Model Serving
/tldr: Transforming MLflow models into low-latency, production-ready REST APIs.
1. The Goal: Real-Time Predictions
Model Serving is the process of taking a trained, governed model and exposing it as a highly available, high-performance web service. This is critical for applications that require **real-time, low-latency** predictions (e.g., fraud detection, personalized recommendations).

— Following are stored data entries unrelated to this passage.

Computed values

Task: estimate the r²SCAN result for CrGa2S4 (space group P-3m1).
Answer: net magnetization 0.6 Bohr magnetons per atom

Task: estimate the r²SCAN result for strontium nitride (space group P-3m1).
Answer: density of states within about 0.2 eV of the Fermi energy 0.813 states/eV per atom

Q: What does HSE06 give for MnNiSi4 (space group P4/mmm)?
A: The cell volume per atom is 13 Å³ per atom.

Task: estimate the PBEsol result for Pb3ZnSTe2Se (space group Pm) (uniaxial strain ∥ [001]: +2.4%).
Answer: strain energy 1.499 meV atom⁻¹ and axial stress under uniaxial loading (tensile positive) 0.678 GPa

Q: What does MACE-MPA-0 (machine-learned potential) give for CuHg2InTeS3 (space group P1)?
A: The formation energy from the elements is -0.3 eV per atom.

Q: What does PET-MAD-S 1.6 (machine-learned potential) give for GaIn3Sb3As (space group Pmm2)?
A: The arithmetic mean of the Voigt and Reuss shear moduli is 23.62 GPa, the E_VRH is 60.52 GPa, the ν (Hill average) is 0.281, the calculated Vickers hardness (empirical relation) is 3.567 GPa, the longitudinal sound velocity vl (polycrystalline) is 3.720 km/s and the polycrystalline shear wave velocity is 2.053 km/s.

Task: estimate the HSE06+D3(BJ) result for Hg2AsI2 (space group P-1) (at 4 GPa).
Answer: theoretical smallest valence-to-conduction band gap at the same k-point 1.988 eV

Task: estimate the HSE06 result for InAlS2 (space group C2/c) (using the InAlSe2 cell parameters).
Answer: theoretical bandgap 2.0 eV

Q: What does r²SCAN give for 10H-silicon carbide (space group P3m1) (under biaxial strain of +1% in the (10-10) plane)?
A: The strain energy is 3.648 meV atom⁻¹ and the mean in-plane stress (negative in compression) is 5.564 GPa.

Task: estimate the RPA@r²SCAN result for BaSrIrNiO6 (space group F-43m) (remark: doubtful: it includes the strain energy of another functional's geometry).
Answer: formation energy from the elements -1.8 eV per atom

Task: estimate the PBEsol result for MgPdGa (space group I4mm).
Answer: cell volume per atom 16 Å³ per atom

Task: estimate the PBEsol result for NbCo4Al (space group F-43m).
Answer: density of states within about 0.2 eV of the Fermi energy 1.232 states/eV per atom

Simulation summary

| Crystal | Space group | System | Functional | Remark | Bulk elastic modulus [GPa] | expt. |
|---|---|---|---|---|---|---|
| Al2 Cu2 Ga1 | P3m1, no. 156 | - | PET-OMat-S (machine-learned potential) | - | 93 | - |
| S1 Se1 Te1 Zn3 | P3m1, no. 156 | - | Stillinger-Weber (force field) | - | 91 | - |
| SnBrI | P3m1 | - | rev-vdW-DF2 | - | 15 | - |
| ordered TiNI₀.₅Br₀.₅ | Pmm2, no. 25 | - | LDA | - | 62 | - |
| VWN | P4/nmm | - | PET-OMAD-S (machine-learned potential) | - | 303 | - |
| Ga1 O4 P1 | I4̄, no. 82 | - | PBEsol | - | 25 | - |
| Ag1 Cl2 Na1 | P3m1, no. 156 | - | PET-OMAD-S (machine-learned potential) | - | 34 | - |
| P2O3 | Fd-3m | - | rev-vdW-DF2 | - | 8 | - |
| ordered Ta₀.₅Nb₀.₅C | C2/m, no. 12 | ordered C2/m structure | PBEsol | - | 333 | - |
| bcc Fe | Im-3m | - | PBEsol | - | 219 | bulk modulus = 160 GPa (approximate) |
| ordered Sc₀.₇₅Al₀.₂₅N | P4/mmm, no. 123 | - | r2SCAN | - | 218 | - |
| fcc Ni | - | - | RPBE | - | 183 | bulk modulus = 186 GPa (300 K) |
| Hg2Zn4Se3Te3 | P3m1 | - | Stillinger-Weber (force field) | - | 59 | - |
| CuAu-ordered GaP₀.₅As₀.₅ | - | - | LDA | - | 84 | - |
| ordered ScTa₀.₅Nb₀.₅O₄ | C2, no. 5 | - | SevenNet-l3i5 (machine-learned potential) | - | 141 | - |
| C15 NaPt₂ | - | - | AM05 | - | 140 | - |
| ordered Mg₀.₅Cd₀.₂₅Zn₀.₂₅Se | Pm, no. 6 | - | PET-MAD-S 1.6 (machine-learned potential) | - | 51 | - |
| Pb3CGe2 | I-4m2 | - | PET-OMAD-S (machine-learned potential) | - | 48 | - |
| Ag12 Sb1 Sn3 | Pmm2, no. 25 | - | PET-OMat-S (machine-learned potential) | - | 74 | - |
| B1 GaN | - | - | LDA | - | 270 | bulk modulus = 208 GPa (NaCl type, high-pressure phase, equation-of-state fit, high-pressure X-ray diffraction) |
| Ag1 Co2 Cu1 | R3m, no. 160 | - | SevenNet-0 (machine-learned potential) | - | 120 | - |
| Ni3 Pd1 Si4 | Pm, no. 6 | - | GFN1-xTB (tight binding) | doubtful: it relaxed to a cell whose proportions differ from the given one's by over 8% | 101 | - |
| Sb4 Si3 | P6₃, no. 173 | - | SevenNet-0 (machine-learned potential) | - | 34 | - |
| Ga2AlN2Sb | P3m1 | - | MACE-MPA-0 (machine-learned potential) | - | 66 | - |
At the r2SCAN level, YAlSe3 (Pm) shows an enthalpy of formation of -1.6 eV atom⁻¹.

According to r2SCAN, Nb₃N₂ (No. 167) has an enthalpy of formation of -1.1 eV atom⁻¹.

According to r²SCAN+rVV10, Ag2HgSnSe4 (I-4) (no spin) has an enthalpy of formation of -0.3 eV atom⁻¹.

At the r2SCAN level, Lu₂PdO₄ (No. 14) shows an enthalpy of formation of -2.9 eV atom⁻¹.

According to r2SCAN, InNbO₃ (No. 109) has an enthalpy of formation of -2.3 eV atom⁻¹.

According to HSE06, Sr₈Cu₁₅InO₁₆ (No. 12) has an enthalpy of formation of -1.4 eV atom⁻¹.

At the r²SCAN+U+rVV10 level, trirutile Ta₂VO₆ shows an enthalpy of formation of -3.0 eV atom⁻¹.

At the r2SCAN level, Fe3CoGa (Cm) shows an enthalpy of formation of -0.1 eV atom⁻¹.

At the r2SCAN level, NaSc₃S₄ (No. 194) shows an enthalpy of formation of -2.1 eV atom⁻¹.

At the r2SCAN level, NiCuBi₂ (No. 164) shows an enthalpy of formation of 0.1 eV atom⁻¹.

At the r2SCAN level, Ca₂Pd₅As₂ (No. 123) shows an enthalpy of formation of -0.8 eV atom⁻¹.

At the r2SCAN level, Ni2TiSn (Fm-3m) shows an enthalpy of formation of -0.4 eV atom⁻¹. Experiment gives Ni2TiSn (Fm-3m) a formation enthalpy of -187 kJ/mol, or -0.485 eV/atom (298 K, direct reaction calorimetry).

In Databricks, models registered in the MLflow Model Registry can be easily deployed via the **Serverless Real-Time Inference** capability, which removes the need for managing underlying infrastructure.
2. Key Capabilities
Serverless & Isolation
No infrastructure management required. Dedicated compute endpoints guarantee high availability and isolation from other workloads.
Auto-Scaling
Automatically scales up (from zero replicas) to handle high traffic and scales back down when demand drops to optimize cost.
Feature Integration
Seamlessly integrates with the Feature Store for automatic feature lookups during real-time inference, preventing Training-Serving Skew.
3. From Registry to Endpoint
The serving workflow is fully governed by the MLflow Model Registry, making the deployment process simple and traceable.
A. Model Stage Promotion
A model version must be promoted to the **Staging** or **Production** stage in the MLflow Model Registry. This acts as a gate for deployment.
B. Deployment via UI or API
The endpoint is created either via the Databricks UI or using the Databricks Model Serving REST API, pointing to the specific model version (e.g., models:/fraud_detector/Production).
REST API Endpoint Example (Request for prediction)
POST /serving-endpoints/fraud_detector/invocations
{
"dataframe_split": {
"columns": ["user_id", "feature_a"],
"data": [
[101, 0.55],
[102, 0.88]
]
}
}
C. Data and Model Monitoring
Once live, the serving endpoint streams inference data back into Delta Lake. This enables automated monitoring for **data drift** (input features changing) and **model drift** (performance degrading) to trigger re-training pipelines.
Model Serving is the final handshake between Data Science and the production application.